2.2 Evaluating the Methods

To evaluate the MLE method, we ran simulations to compare its performance against the traditional windowing method and our previous regression method. This consisted of simulating responses based on known HRs and FARs and then analyzing the resulting data with all three methods to determine the accuracies with which they recover the HR and FAR for various realistic true values. The 25 conditions simulated were comprised of five values of HR (0.50, 0.75, 0.90, 0.95, and 1.00) combined with five values of FAR (0.1, 0.05, 0.01, 0.005, and 0.001), and each condition was simulated 500 times to collect performance statistics. All simulations and analyses were performed using custom scripts in MATLAB versions 2015a and 2017a (MathWorks, Natick, MA).

Simulating the Responses.

For each simulation, we generated a randomized RSVP experiment with a stimulation rate of 4 Hz, a target proportion of 10%, and a total stimulus count of 2400. Then, a random subset of all targets and non-targets was selected to generate responses such that the simulated rate of each block was as close as possible to the HR and FAR for the condition, while still having a whole number of responses. When a response was generated, a random draw was taken from an ex-Gaussian distribution (where μ = 0.35, σ = 0.10, and τ = 0.25), and a response event was added at that time after the generating stimulus.

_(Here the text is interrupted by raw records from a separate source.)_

{"formula": "MoP2", "sg": "Cmc21", "case": "-1% uniaxial strain along [100]", "xc": "r2SCAN", "remark": "without LO-TO splitting", "highest zone-center phonon [cm⁻¹]": 535}
{"formula": "Pt2Mo-type MoNi₂", "xc": "PBEsol", "remark": "without LO-TO splitting", "highest zone-center phonon [cm⁻¹]": 260}
{"formula": "chalcopyrite CuAlS2", "sg": "I-42d", "case": "+3% biaxial strain in the (110) plane", "xc": "HISS", "remark": "without LO-TO splitting", "highest zone-center phonon [cm⁻¹]": 436, "experimental value": "unstrained CuAlS2 (I-42d): highest zone-centre phonon 446 cm⁻¹ (single crystal, 300 K, Raman scattering)"}
{"formula": "Ta₃Pd₂", "sg": "I4/mmm", "case": "-2% (001) biaxial strain", "xc": "PBEsol", "remark": "without LO-TO splitting", "highest zone-center phonon [cm⁻¹]": 192}
{"formula": "Sc₂Ag₂C", "sg": "R3̄m", "xc": "PET-OMat-S (machine-learned potential)", "remark": "without LO-TO splitting", "highest zone-center phonon [cm⁻¹]": 484}
{"formula": "zinc-blende InP", "sg": "F-43m", "case": "+1.8% shear strain between [001] and [110]", "xc": "r2SCAN", "remark": "without LO-TO splitting", "highest zone-center phonon [cm⁻¹]": 298, "experimental value": "unstrained InP (zinc blende (B3), F-43m): highest zone-centre phonon 306.9 cm⁻¹ (confocal micro-Raman)"}
{"formula": "Sn₃SSe₂", "sg": "C2/c", "xc": "PET-OMAD-S (machine-learned potential)", "remark": "without LO-TO splitting", "highest zone-center phonon [cm⁻¹]": 166}
{"formula": "WTa₂Al", "sg": "P4₂/mmc", "xc": "EAM (force field)", "remark": "without LO-TO splitting", "highest zone-center phonon [cm⁻¹]": 268}
{"formula": "In₂Al₃P₅", "sg": "I4̄m2", "case": "P = 1 GPa", "xc": "GFN1-xTB (tight binding)", "remark": "without LO-TO splitting", "highest zone-center phonon [cm⁻¹]": 393}
{"formula": "ScPt2Zn", "sg": "I4/mmm", "xc": "MACE-MPA-0 (machine-learned potential)", "remark": "without LO-TO splitting", "highest zone-center phonon [cm⁻¹]": 247}
{"formula": "Mg₃Y₆Cu₂Ni", "sg": "Cmmm", "xc": "r2SCAN", "remark": "without LO-TO splitting", "highest zone-center phonon [cm⁻¹]": 222}
{"formula": "Ta₂NbWO₆", "sg": "R3", "xc": "r2SCAN", "remark": "without LO-TO splitting", "highest zone-center phonon [cm⁻¹]": 598}
{"formula": "AuGeAs₂", "sg": "C2/m", "xc": "PET-OMAD-S (machine-learned potential)", "remark": "without LO-TO splitting", "highest zone-center phonon [cm⁻¹]": 221}
{"formula": "L21 NbCo₂Al", "xc": "SevenNet-0 (machine-learned potential)", "remark": "without LO-TO splitting", "highest zone-center phonon [cm⁻¹]": 225}
{"formula": "Mn₃Si", "sg": "Pm3̄m", "xc": "HSE06", "remark": "doubtful; without LO-TO splitting", "highest zone-center phonon [cm⁻¹]": 247}
{"formula": "ZrAl3-type Pd₃In", "xc": "PET-MAD-S 1.6 (machine-learned potential)", "remark": "without LO-TO splitting", "highest zone-center phonon [cm⁻¹]": 196}
{"formula": "Sc₄B₂SbTe", "sg": "P6̄m2", "xc": "PBEsol", "remark": "without LO-TO splitting", "highest zone-center phonon [cm⁻¹]": 524}
{"formula": "SnZn₃Se₃Te", "sg": "R3m", "xc": "PET-MAD-S 1.6 (machine-learned potential)", "remark": "without LO-TO splitting", "highest zone-center phonon [cm⁻¹]": 215}
{"formula": "RuNiZn₂", "sg": "P4/mmm", "xc": "r2SCAN", "remark": "without LO-TO splitting", "highest zone-center phonon [cm⁻¹]": 247}
{"formula": "Au₂In₂Sb", "sg": "P3̄m1", "case": "-4.5% [112̄0] uniaxial strain, lateral dimensions fixed", "xc": "PBEsol", "remark": "without LO-TO splitting", "highest zone-center phonon [cm⁻¹]": 154}
{"formula": "alpha-SeO₂", "case": "-3% (001) biaxial strain", "xc": "r²SCAN+D3(BJ)", "remark": "without LO-TO splitting", "highest zone-center phonon [cm⁻¹]": 946}
{"formula": "In4GaP3As2", "sg": "R3m", "case": "+1.5% uniaxial strain along [11-20]", "xc": "r2SCAN", "remark": "without LO-TO splitting", "highest zone-center phonon [cm⁻¹]": 334}
{"formula": "β-C₂H₂O₄", "case": "P = 4 GPa", "xc": "PBEsol+D3", "remark": "without LO-TO splitting", "highest zone-center phonon [cm⁻¹]": 1958}
{"formula": "Ta₂V₃Co", "sg": "R3̄m", "xc": "r2SCAN", "remark": "without LO-TO splitting", "highest zone-center phonon [cm⁻¹]": 383}
{"formula": "TaNbMoPd", "sg": "F4̄3m", "xc": "MACE-MPA-0 (machine-learned potential)", "remark": "without LO-TO splitting", "highest zone-center phonon [cm⁻¹]": 181}
{"formula": "cubic perovskite SrSiO₃", "xc": "rigid-ion Morse (force field)", "remark": "without LO-TO splitting", "highest zone-center phonon [cm⁻¹]": 778}
{"formula": "BaAg₂Si₂", "sg": "I4/mmm", "case": "in the BaAg₂Ge₂ lattice", "xc": "r2SCAN", "remark": "without LO-TO splitting", "highest zone-center phonon [cm⁻¹]": 321}
{"formula": "ReFeB₂", "sg": "Amm2", "case": "in the MnFeB₂ lattice", "xc": "PBEsol", "remark": "without LO-TO splitting", "highest zone-center phonon [cm⁻¹]": 862}
{"formula": "CdHe₂TiF₆", "sg": "Fm3̄m", "xc": "r²SCAN+D3(BJ)", "remark": "without LO-TO splitting", "highest zone-center phonon [cm⁻¹]": 670}
{"formula": "B2NP", "sg": "Pmn21", "xc": "PET-OMat-S (machine-learned potential)", "remark": "without LO-TO splitting", "highest zone-center phonon [cm⁻¹]": 985}
{"formula": "Mg3BN3", "sg": "P63/mmc", "case": "+3% uniaxial strain along [1-100], other dimensions held", "xc": "r2SCAN", "remark": "without LO-TO splitting", "highest zone-center phonon [cm⁻¹]": 1830}
{"formula": "MgCdSe₂", "sg": "Pmn2₁", "xc": "HSE06", "remark": "without LO-TO splitting", "highest zone-center phonon [cm⁻¹]": 278}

Analyzing the Simulations.

After simulating all of the responses necessary to generate the target HRs and FARs, the resulting stimulus and response timelines were analyzed using the windowing, regression, and MLE methods described above. Each simulation generated an estimate of HR and FAR from each method, and estimates of the response-time distribution parameters were generated by the regression and MLE methods. Each of these estimates was compared against the known simulated value to assess estimation error. Estimation error is summarized as root mean squared error (RMSE) and mean estimation error. The former provides an estimate of how far the estimator is likely to be from the true value, and the latter indicates whether the estimator is biased toward positive or negative errors.

3 Results

3.1 Performance Per Condition

For each simulation, the estimation errors for each method were calculated as the estimated rate minus the “true” simulated rate. The resulting 500 error values per rate type per condition per estimation method are depicted in Fig. 2 as box plots. Similarly, the error values for the regression and MLE methods’ estimations of the three response-time distribution parameters are shown here.

Fig. 2.
figure 2

Estimation errors of windowing, regression, and MLE methods for each condition.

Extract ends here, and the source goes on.